Padding isn't actually a safe default
The common instinct with unfamiliar work is to pad the number heavily, on the logic that if something goes wrong, at least you're covered. That's not wrong exactly, but it often prices you out of the job entirely, especially against a competitor who's done this specific type of work before and knows where the real risk actually is.
A better approach is figuring out specifically what makes this job unfamiliar, is it the materials, the technique, the scale, and pricing extra time or cushion into that specific part rather than inflating the whole quote uniformly.
Break it into pieces you do know
Unfamiliar jobs are rarely unfamiliar in every respect. A retaining wall you've never built still involves excavation and site prep you've done plenty of times. The genuinely new part might just be the wall construction technique itself. Pricing the familiar pieces with your normal confidence and reserving extra caution for the truly new piece gives you a more honest number than treating the whole job as one big unknown.

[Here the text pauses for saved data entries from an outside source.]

Calculated properties

## NaAlPb2O6 (space group R3)
DFT-PBEsol results
single-crystal elastic constant C44: 61.41 GPa
Poisson's ratio from the Hill-averaged bulk and shear moduli: 0.273
longitudinal sound velocity vl (polycrystalline): 5.063 km/s
polycrystalline shear wave velocity: 2.828 km/s
ΘD (elastic): 406.2 K

## SiH₃Br (silyl bromide) (space group Cmc2₁, no. 36), at 4 GPa
HSE06+D3 results
computed lowest direct bandgap: 5.799 eV

## PdAu intermetallic (space group C2/m, no. 12)
DFT-r2SCAN results
mean atomic volume: 16.2 Å^3/atom

## Cs2TeCl4Br2 (space group I4/mmm)
HLE16 results
electron effective mass m*: 1.06 mₑ

## InGa₃N₄ (indium gallium nitride) (space group Amm2, no. 38), -1% isotropic strain within the (001) plane
DFT-HSE06 results
computed lowest direct bandgap: 1.974 eV
experiment: InGa3N4 (alloy, P63mc): band gap = 2.55 eV (film, 105 nm, 295 K, optical transmission)

## RbCdP (rubidium cadmium phosphide) (space group P4/nmm, no. 129)
optPBE-vdW results
harmonic average of the effective mass of holes over crystal directions: 0.529 mₑ
polycrystalline shear modulus in the Voigt-Reuss-Hill approximation: 15.55 GPa
Hill Young's modulus EH: 39.41 GPa
single-crystal elastic constant C11: 59.41 GPa
single-crystal elastic constant C12: 16.28 GPa

## AlLuO₃ (aluminum lutetium oxide) (space group P6̄m2, no. 187)
SevenNet-l3i5 (machine-learned potential) results
formation energy per atom: -2.99 eV per atom

## Ag₂In intermetallic (space group Cmcm, no. 63), -0.75% isotropic strain within the (001) plane
DFT-PBEsol results
average DOS within approximately ±0.2 eV of the Fermi level: 0.280 states/eV per atom
energy relative to the unstrained structure: 0.769 meV/atom
avg. in-plane stress (+ = tension): -0.976 GPa

## BaMgTl₃ intermetallic (space group I4̄m2, no. 119)
DFT-PBEsol results
average DOS within approximately ±0.2 eV of the Fermi level: 0.394 states/eV per atom
polycrystalline shear modulus in the Voigt-Reuss-Hill approximation: 13.99 GPa
Hill Young's modulus EH: 36.88 GPa
single-crystal elastic constant C11: 49.98 GPa
single-crystal elastic constant C12: 20.22 GPa
single-crystal elastic constant C13: 27.73 GPa

## Mo₃AlCN (space group P3̄m1, no. 164)
DFT-r2SCAN results
average DOS within approximately ±0.4 eV of the Fermi level: 0.743 states/eV per atom

## LaNiSb (lanthanum nickel antimonide) (space group P6₃/mmc, no. 194)
DFT-r2SCAN results
remark: without LO-TO splitting
highest optical phonon frequency at Γ: 213 1/cm

## LaHF2 (space group R3m)
r2SCAN+D3(BJ) results
formation energy per atom: -3.12 eV per atom

## Y2S2Te (space group P-3m1)
MACE-MPA-0 (machine-learned potential) results
remark: without LO-TO splitting
highest optical phonon frequency at Γ: 262 1/cm

## Ca3La3AlGa2Si3 (space group C2)
DFT-PBEsol results
computed electronic band gap: 0.00 eV

## Hf₂N₂S (space group Immm, no. 71)
sX-LDA results
computed lowest direct bandgap: 2.690 eV

## Cu3Au-type Mg₃In
r2SCAN+SOC results
average DOS within approximately ±0.2 eV of the Fermi level: 0.364 states/eV per atom
mean Fermi velocity ⟨vF⟩: 10.80 10⁵ m/s

## Y₃FeSb (yttrium iron antimonide) (space group Pm3̄m, no. 221)
optB88-vdW results
ΘD (elastic): 246.1 K

## Ti₄RhPd intermetallic (space group P4/mmm, no. 123), -2% isotropic strain within the (001) plane
PET-OMat-S (machine-learned potential) results
remark: without LO-TO splitting
highest optical phonon frequency at Γ: 322 1/cm

## NaCl-type mercuric selenide
DFT-PBEsol results
mean atomic volume: 22.8 Å^3/atom
experiment: HgSe (F-43m): volume = 27.98 Å³/atom (diffraction)

## B₃As₂Sb (space group Imm2, no. 44), +1.2% isotropic strain within the (010) plane
DFT-r2SCAN results
lowest zone-center optical phonon frequency (negative if imaginary): 146.5 1/cm
orientation-averaged phonon thermal conductivity at 300 K: 256.9 W m-1 K-1
mean κ_lat of the monoisotopic crystal at T = 300 K: 321.7 W m-1 K-1

## rock-salt lutetium monoselenide
N12 results
remark: doubtful: it relaxed to a cell whose proportions differ from the given one's by over 8%
average DOS within approximately ±0.4 eV of the Fermi level: 0.433 states/eV per atom
frequency of the highest optical mode at Γ in the computed cell: 190.4 1/cm

## La₂GaCu₃O₆ (lanthanum gallium copper oxide) (space group C2/m, no. 12)
r2SCANh results
computed electronic band gap: 3.14 eV

## Ba₂Ca₃Bi₂O₂ (barium calcium bismuth oxide) (space group P4̄m2, no. 115)
DFT-r2SCAN results
mean atomic volume: 28.7 Å^3/atom

## RuB (ruthenium monoboride) (space group P6̄m2, no. 187)
GW (G0W0@PBE) results
computed electronic band gap: 0.00 eV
Calculated properties

compound & system & theory & remark & electric quadrupole interaction constant C_Q(⁶⁷Zn) [MHz] \\
\hline
amorphous InGaZnO4 & Zn atom (bonded to 4 O; 3.53 Å from the defect) at an O vacancy holding two H (charge 0; as two H on metals; the missing O was bonded to 2 In and 1 Ga; nearest metals In at 2.0 Å, Ga at 2.0 Å, In at 2.9 Å, Ga at 3.6 Å and Ga at 3.9 Å) & HSE06 on r2SCAN geometries & such values missed their lab check; a learned potential made the glass; includes a lasting rearrangement of the glass & 20.9 \\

Calculated properties

Within HSE06 hybrid DFT, a ScTaO<sub>4</sub>(100) slab [Pmn2<sub>1</sub>, No. 31] (7.8 Å slab) is found to have an ionization energy of 8.4 eV. Within r2SCAN+rVV10, V<sub>4</sub>W<sub>3</sub>Cr [P4/mmm, No. 123] is found to have an atomic volume of 14 Å³ per atom. a Pb<sub>4</sub>SnS<sub>3</sub>Se<sub>2</sub>(010) slab [Imm2, No. 44] (11.9 Å slab) was studied in EV93, where its ionization energy equals 3.8 eV. Within PBEsol+DMFT, SrCuO2 [Cmmm] is found to have a maximum long-time d-shell magnetic moment in the paramagnetic phase of 0.163 μB, a maximum instantaneous local moment of a d shell of 0.748 μB and a quasiparticle mass enhancement factor m*/m<sub>b</sub> of 1.585. A neutral Pd antisite on the Te site (PdTe) (site 2 of 2) in La<sub>4</sub>IrPdTe<sub>2</sub> [P2/m, No. 10] (supercell size: 32 atoms) was studied in vdW-DF2, where its mean density of states in a window of roughly ±0.4 eV centred on E<sub>F</sub> equals 0.653 states/eV per atom. Within HSE06 hybrid DFT, a Cl atom occupying a Br lattice site (ClBr) in Ag<sub>2</sub>HgBr<sub>4</sub> [I-42m, No. 121] (on 1 of 20 sublattice sites) is found to have a lattice constant a of 6.305 Å, a unit cell dimension c of 12.08 Å, a mean distance between the dopant and its 3 nearest neighbours of 2.599 Å and a ΔV/V (per-atom volumes) of 0.073 %. an AgCuAu<sub>2</sub>Sn<sub>2</sub>(001) slab [Immm, No. 71] (6.8 Å slab) was studied in GGA-PBEsol (remark: doubtful), where its mean density of states in a window of roughly ±0.2 eV centred on E<sub>F</sub> equals 0.411 states/eV per atom. Within HISS, the (110) surface of ScTa4Fe5 [P4/mmm] (4.3 Å film) (remark: doubtful) is found to have a work function φ of 4.4 eV. Within HSE06 hybrid DFT, ordered MoSnSe<sub>2.5</sub>S<sub>1.5</sub> [Pm, No. 6] is found to have a computed E<sub>g</sub> of 0.0 eV. A neutral Li antisite on the Cd site (LiCd) in hexagonal LiCdBO<sub>3</sub> (supercell size: 36 atoms) was studied in HSE06 hybrid DFT, where its computed largest spacing between adjacent energy levels near the Fermi level equals 3.530 eV, its computed energy separation between the highest filled and lowest empty states equals 0.000 eV, its net μ<sub>spin</sub> per cell equals 1 μB and its largest atomic spin magnetic moment equals 0.107 μB. A15 Nb<sub>3</sub>Te was studied in OFR2, where its mean density of states in a window of roughly ±0.4 eV centred on E<sub>F</sub> equals 0.517 states/eV per atom. Within HSE06 hybrid DFT, a Rb<sub>2</sub>HgGeSe<sub>4</sub>(100) slab [I-4, No. 82] (7.7 Å slab) is found to have a computed E<sub>g</sub> of 2.3 eV.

Get specific about what could go wrong
Rather than a vague buffer, think through the two or three most likely surprises for this specific job. For a retaining wall, that might be unexpected soil conditions or drainage issues. Naming the actual risk lets you price a realistic contingency instead of an arbitrary padding percentage that either isn't enough or is way more than needed.
Photos help here too, more than usual. On unfamiliar work, a closer look at the actual site conditions, soil, existing structures, access, gives you real information to price against instead of leaning entirely on a guess informed by jobs that aren't quite the same as this one.